Contributing to DART

This section describes how you can contribute your work to DART. Because DART is an open-source project, your contributions are welcome. Many user-provided contributions have widely benefited the earth science community.

To ensure you aren’t duplicating efforts, contact DAReS staff by emailing dart@ucar.edu before you expend considerable development time.

All of the source code is hosted in the DART GitHub repository.

Before you start developing, you should be familiar with the GitHub workflow. The GitHub worflow involves:

  1. Creating a fork of the DART project. A fork is a publically visible copy of the repository that is stored in your GitHub account.

  2. Creating a branch for your feature with an appropriate name for your project, and when you are finished with your changes you can commit them to your fork.

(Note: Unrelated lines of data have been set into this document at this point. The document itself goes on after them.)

Relaxed structures: F-43m BeTe(110) on P-3m1 CaMg2As2(10-11)

6 cells of BeTe(110) on 4 of CaMg2As2(10-11), with [1-10] along [2-1-1-3]; the film is strained by +4.4% and −1.3% in the plane and +0.0% along its normal. The learned potential PET-MAD placed the film on the substrate, for up to three pairs of terminations. DFT then relaxed up to 6 Å on each side of the interface, with the rest of the substrate held and the rest of the film rigid, and the same atoms of each slab alone.

The interface (48 As, 60 Be, 24 Ca, 48 Mg and 60 Te atoms), relaxed in r2SCAN+rVV10:
240
Lattice="2.1677 8.031 0 -15.174 8.031 0 0 0 51.84" pbc="T T F"
Mg -6.505 3.81 6.503
Mg -2.169 3.81 6.503
Mg -13.008 11.841 6.503
Mg -8.672 11.841 6.503
As -8.672 5.143 6.935
As -4.336 5.143 6.935
As -0.001 5.143 6.935
As -10.84 13.174 6.935
Ca -10.839 7.335 7.302
Ca -6.504 7.335 7.302
Ca -2.168 7.335 7.302
Ca -13.007 15.366 7.302
As -2.17 1.392 7.481
As -13.008 9.423 7.481
As -8.673 9.423 7.481
As -4.337 9.423 7.481
Mg -4.337 2.651 8.298
Mg -0.001 2.651 8.298
Mg -10.84 10.682 8.298
Mg -6.504 10.682 8.298
Mg -8.672 5.541 9.555
Mg -4.336 5.541 9.555
Mg -0.001 5.541 9.555
Mg -10.839 13.572 9.555
As -10.84 6.877 10.28
As -6.505 6.877 10.28
As -2.169 6.877 10.28
As -13.008 14.908 10.28
Ca -13.007 9.048 10.563
Ca -8.671 9.048 10.563
Ca -4.336 9.048 10.563
Ca 0 9.048 10.563
As -4.336 3.16 10.877
As -0.001 3.16 10.877
As -10.839 11.191 10.877
As -6.504 11.191 10.877
Mg -6.503 4.477 11.563
Mg -2.168 4.477 11.563
Mg -13.006 12.508 11.563
Mg -8.671 12.508 11.563
Mg -10.839 7.329 12.886
Mg -6.503 7.329 12.886
Mg -2.168 7.329 12.886
Mg -13.006 15.36 12.886
As -13.006 8.637 13.61
As -8.671 8.637 13.61
As -4.335 8.637 13.61
As 0 8.637 13.61
Ca -4.335 2.765 13.884
Ca 0 2.765 13.884
Ca -10.839 10.796 13.884
Ca -6.503 10.796 13.884
As -6.503 4.924 14.158
As -2.168 4.924 14.158
As -13.006 12.955 14.158
As -8.671 12.955 14.158
Mg -8.671 6.232 14.882
Mg -4.335 6.232 14.882
Mg 0 6.232 14.882
Mg -10.839 14.263 14.882
Mg -13.006 9.084 16.205
Mg -8.671 9.084 16.205
Mg -4.335 9.084 16.205
Mg 0 9.084 16.205
As -4.335 2.362 16.929
As 0 2.362 16.929
As -10.839 10.393 16.929
As -6.503 10.393 16.929
Ca -6.503 4.52 17.203
Ca -2.168 4.52 17.203
Ca -13.006 12.551 17.203
Ca -8.671 12.551 17.203
As -8.671 6.679 17.477
As -4.335 6.679 17.477
As 0 6.679 17.477
As -10.839 14.71 17.477
Mg -10.839 7.988 18.201
Mg -6.503 7.988 18.201
Mg -2.168 7.988 18.201
Mg -13.006 16.019 18.201
Mg -4.335 2.808 19.524
Mg 0 2.808 19.524
Mg -10.839 10.839 19.524
Mg -6.503 10.839 19.524
As -6.514 4.136 20.225
As -2.18 4.124 20.163
As -12.997 12.156 20.186
As -8.656 12.133 20.357
Ca 0.002 6.249 20.487
Ca -4.345 6.26 20.523
Ca -10.825 14.306 20.538
Ca -8.676 6.29 20.58
As 0.022 0.415 20.772
As -6.526 8.433 20.842
As -2.186 8.409 20.75
As -10.81 8.464 20.867
Mg -2.186 1.704 21.415
Mg -4.336 9.746 21.475
Mg -12.998 9.796 21.545
Mg -8.653 9.772 21.627
Mg -2.18 4.582 22.732
Mg -6.51 4.626 22.813
Mg -13.003 12.657 22.767
Mg -8.623 12.735 22.972
As -0.019 5.862 23.483
As -10.867 14.008 23.53
As -4.311 5.842 23.656
Ca -2.134 7.95 23.691
Ca 2.125 7.991 23.692
As -8.634 5.967 23.764
Ca -6.42 7.984 23.919
Ca -10.928 8.052 23.947
As -2.193 2.087 23.969
As -4.308 10.122 24.034
As -13 10.277 24.159
Mg -4.318 3.396 24.532
Mg -0.065 3.465 24.554
As -8.58 10.319 24.55
Mg -10.909 11.739 24.808
Mg -6.292 11.629 24.885
Be -8.947 10.485 26.872
Te -5.39 7.69 27.184
Te -10.795 8.829 27.222
Te -6.481 3.704 27.3
Te 0.106 6.375 27.258
Te -9.697 12.88 27.284
Te -0.896 2.36 27.389
Be -10.216 6.569 27.648
Be -4.823 5.434 27.698
Be -3.777 9.409 27.698
Be 0.677 4.113 27.896
Be 1.712 8.061 27.887
Te -7.496 10.279 29.151
Be -2.339 2.653 29.329
Te -3.111 4.993 29.3
Te -8.533 6.255 29.312
Be -1.211 6.654 29.3
Be -6.673 7.985 29.269
Te -2.034 8.996 29.289
Be -12.028 9.22 29.28
Be -10.923 13.239 29.333
Te -13.885 7.568 29.37
Te -12.77 11.599 29.371
Be -5.637 11.933 29.36
Be -8.79 10.602 31.238
Te -0.951 2.267 31.314
Te -6.37 3.6 31.314
Be 0.937 3.924 31.323
Be -4.507 5.289 31.322
Te 0.138 6.279 31.31
Be -9.906 6.606 31.317
Te -5.295 7.628 31.285
Be 2.014 7.942 31.328
Te -10.678 8.947 31.303
Be -3.42 9.291 31.321
Te -9.578 12.952 31.33
Be -2.317 2.589 33.296
Te -3.106 4.936 33.295
Te -8.525 6.275 33.295
Be -1.233 6.604 33.296
Te -13.944 7.614 33.295
Be -6.652 7.943 33.296
Te -2.022 8.952 33.295
Be -12.072 9.281 33.296
Te -7.441 10.291 33.295
Te -12.86 11.629 33.295
Be -5.569 11.958 33.296
Be -10.988 13.297 33.296
Te -0.938 2.26 35.29
Te -6.357 3.598 35.29
Be 0.934 3.927 35.291
Be -4.485 5.266 35.291
Te 0.146 6.275 35.29
Be -9.904 6.604 35.291
Te -5.273 7.614 35.29
Be 2.018 7.943 35.291
Te -10.693 8.952 35.29
Be -3.401 9.281 35.291
Be -8.82 10.62 35.291
Te -9.609 12.967 35.29
Be -2.317 2.589 37.287
Te -3.106 4.936 37.285
Te -8.525 6.275 37.285
Be -1.233 6.604 37.287
Te -13.944 7.614 37.285
Be -6.652 7.943 37.287
Te -2.022 8.952 37.285
Be -12.072 9.281 37.287
Te -7.441 10.291 37.285
Te -12.86 11.629 37.285
Be -5.569 11.958 37.287
Be -10.988 13.297 37.287
Te -0.938 2.26 39.281
Te -6.357 3.598 39.281
Be 0.934 3.927 39.282
Be -4.485 5.266 39.282
Te 0.146 6.275 39.281
Be -9.904 6.604 39.282
Te -5.273 7.614 39.281
Be 2.018 7.943 39.282
Te -10.693 8.952 39.281
Be -3.401 9.281 39.282
Be -8.82 10.62 39.282
Te -9.609 12.967 39.281
Be -2.332 2.593 41.249
Be -1.248 6.608 41.249
Be -6.667 7.947 41.249
Be -12.087 9.285 41.249
Be -5.584 11.962 41.249
Be -11.003 13.301 41.249
Te -3.116 4.938 41.274
Te -8.536 6.277 41.274
Te -13.955 7.615 41.274
Te -2.032 8.954 41.274
Te -7.452 10.292 41.274
Te -12.871 11.631 41.274
Te -0.937 2.263 43.244
Te -6.357 3.602 43.244
Te 0.146 6.279 43.244
Te -5.273 7.617 43.244
Te -10.692 8.956 43.244
Te -9.608 12.971 43.244
Be 0.942 3.932 43.313
Be -4.477 5.27 43.313
Be -9.896 6.609 43.313
Be 2.026 7.947 43.313
Be -3.393 9.286 43.313
Be -8.813 10.624 43.313
Be -2.718 2.693 44.769
Be -1.634 6.709 44.769
Be -7.054 8.047 44.769
Be -12.473 9.386 44.769
Be -5.97 12.063 44.769
Be -11.389 13.401 44.769
Te -3.208 4.972 45.38
Te -8.628 6.311 45.38
Te -14.047 7.649 45.38
Te -2.125 8.988 45.38
Te -7.544 10.326 45.38
Te -12.963 11.665 45.38

The strained slab of F-43m BeTe(110) alone (60 Be and 60 Te atoms), relaxed in r2SCAN+rVV10:
120
Lattice="2.1677 8.031 0 -15.174 8.031 0 0 0 32" pbc="T T F"
Te -1.045 2.296 6.908
Te -6.463 3.633 6.91
Te 0.04 6.31 6.91
Te -5.38 7.65 6.911
Te -10.798 8.987 6.911
Te -9.715 13.002 6.912
Be 0.532 4.03 7.522
Be -4.888 5.369 7.521
Be -10.307 6.706 7.519
Be 1.614 8.047 7.522
Be -3.803 9.384 7.52
Be -9.222 10.723 7.521
Be -2.313 2.594 8.975
Te -3.107 4.941 9.043
Te -8.525 6.279 9.043
Be -1.23 6.609 8.976
Te -13.945 7.617 9.043
Be -6.648 7.948 8.978
Te -2.024 8.955 9.044
Be -12.067 9.285 8.977
Te -7.442 10.294 9.044
Te -12.862 11.631 9.045
Be -5.565 11.963 8.976
Be -10.984 13.301 8.977
Te -0.949 2.262 11.013
Te -6.367 3.6 11.013
Be 0.921 3.931 11.04
Be -4.498 5.269 11.039
Te 0.135 6.278 11.014
Be -9.917 6.607 11.039
Te -5.284 7.615 11.014
Be 2.005 7.947 11.039
Te -10.704 8.952 11.013
Be -3.415 9.285 11.039
Be -8.834 10.623 11.039
Te -9.619 12.968 11.014
Be -2.317 2.588 13.008
Te -3.106 4.936 13.007
Te -8.525 6.274 13.007
Be -1.234 6.604 13.008
Te -13.945 7.613 13.007
Be -6.653 7.942 13.008
Te -2.022 8.951 13.007
Be -12.072 9.281 13.008
Te -7.441 10.29 13.007
Te -12.861 11.628 13.007
Be -5.569 11.958 13.008
Be -10.988 13.296 13.008
Te -0.938 2.259 15.003
Te -6.358 3.598 15.003
Be 0.934 3.927 15.004
Be -4.485 5.265 15.004
Te 0.146 6.275 15.003
Be -9.905 6.604 15.004
Te -5.274 7.613 15.003
Be 2.018 7.942 15.004
Te -10.693 8.951 15.003
Be -3.401 9.281 15.004
Be -8.821 10.619 15.004
Te -9.609 12.967 15.003
Be -2.317 2.588 16.999
Te -3.106 4.936 16.998
Te -8.525 6.274 16.998
Be -1.234 6.604 16.999
Te -13.945 7.613 16.998
Be -6.653 7.942 16.999
Te -2.022 8.951 16.998
Be -12.072 9.281 16.999
Te -7.441 10.29 16.998
Te -12.861 11.628 16.998
Be -5.569 11.958 16.999
Be -10.988 13.296 16.999
Te -0.938 2.259 18.993
Te -6.358 3.598 18.993
Be 0.934 3.927 18.994
Be -4.485 5.265 18.994
Te 0.146 6.275 18.993
Be -9.905 6.604 18.994
Te -5.274 7.613 18.993
Be 2.018 7.942 18.994
Te -10.693 8.951 18.993
Be -3.401 9.281 18.994
Be -8.821 10.619 18.994
Te -9.609 12.967 18.993
Be -2.333 2.593 20.962
Te -3.117 4.938 20.986
Te -8.536 6.276 20.986
Be -1.249 6.608 20.962
Te -13.955 7.615 20.986
Be -6.668 7.946 20.962
Te -2.033 8.953 20.986
Be -12.087 9.285 20.962
Te -7.452 10.292 20.986
Te -12.871 11.63 20.986
Be -5.584 11.962 20.962
Be -11.003 13.3 20.962
Te -0.938 2.263 22.956
Te -6.357 3.601 22.956
Be 0.942 3.931 23.025
Be -4.478 5.27 23.025
Te 0.146 6.278 22.956
Be -9.897 6.608 23.025
Te -5.273 7.617 22.956
Be 2.026 7.947 23.025
Te -10.693 8.955 22.956
Be -3.394 9.285 23.025
Be -8.813 10.624 23.025
Te -9.609 12.971 22.956
Be -2.719 2.693 24.482
Be -1.635 6.708 24.482
Be -7.054 8.047 24.482
Be -12.473 9.385 24.482
Be -5.97 12.062 24.482
Be -11.389 13.401 24.482
Te -3.209 4.972 25.092
Te -8.628 6.31 25.092
Te -14.047 7.649 25.092
Te -2.125 8.987 25.092
Te -7.544 10.326 25.092
Te -12.964 11.664 25.092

After testing locally on your machine, you can push them to your fork.

    Important

    At this point, everyone can see the changes you made on your fork.

    When you are ready to begin the conversation about merging your work into the original project (called the DART repository master), you can create a pull request, which will show your changes. After reviewing and testing your changes, the pull request will be addressed appropriately by the DART development team.

Keeping your work private until you publish

You may want to keep your work private until it is ready for publication or public viewing.

Follow these steps to hide sensitive code until you are ready to contribute it to DART your work has been published.

  1. First, create a public fork of the DART repository by following the steps listed above.

  2. Next, create a private repository on GitHub.com. The name of your private repository is arbitrary, since only you and your private collaborators can see it.

  3. Add your public fork as a remote repository of your private repository. Your remote repository can be named “public_fork” or “upstream.”

  4. Add additional team members, if necessary.

  5. Instead of pulling and pushing from your public fork, develop on your private repository.

Note

Only three collaborators are allowed on a free non-institutional private repository. DAReS staff can collaborate with you on your private repository, but keep this three collaborator limit in mind if you using a free GitHub account.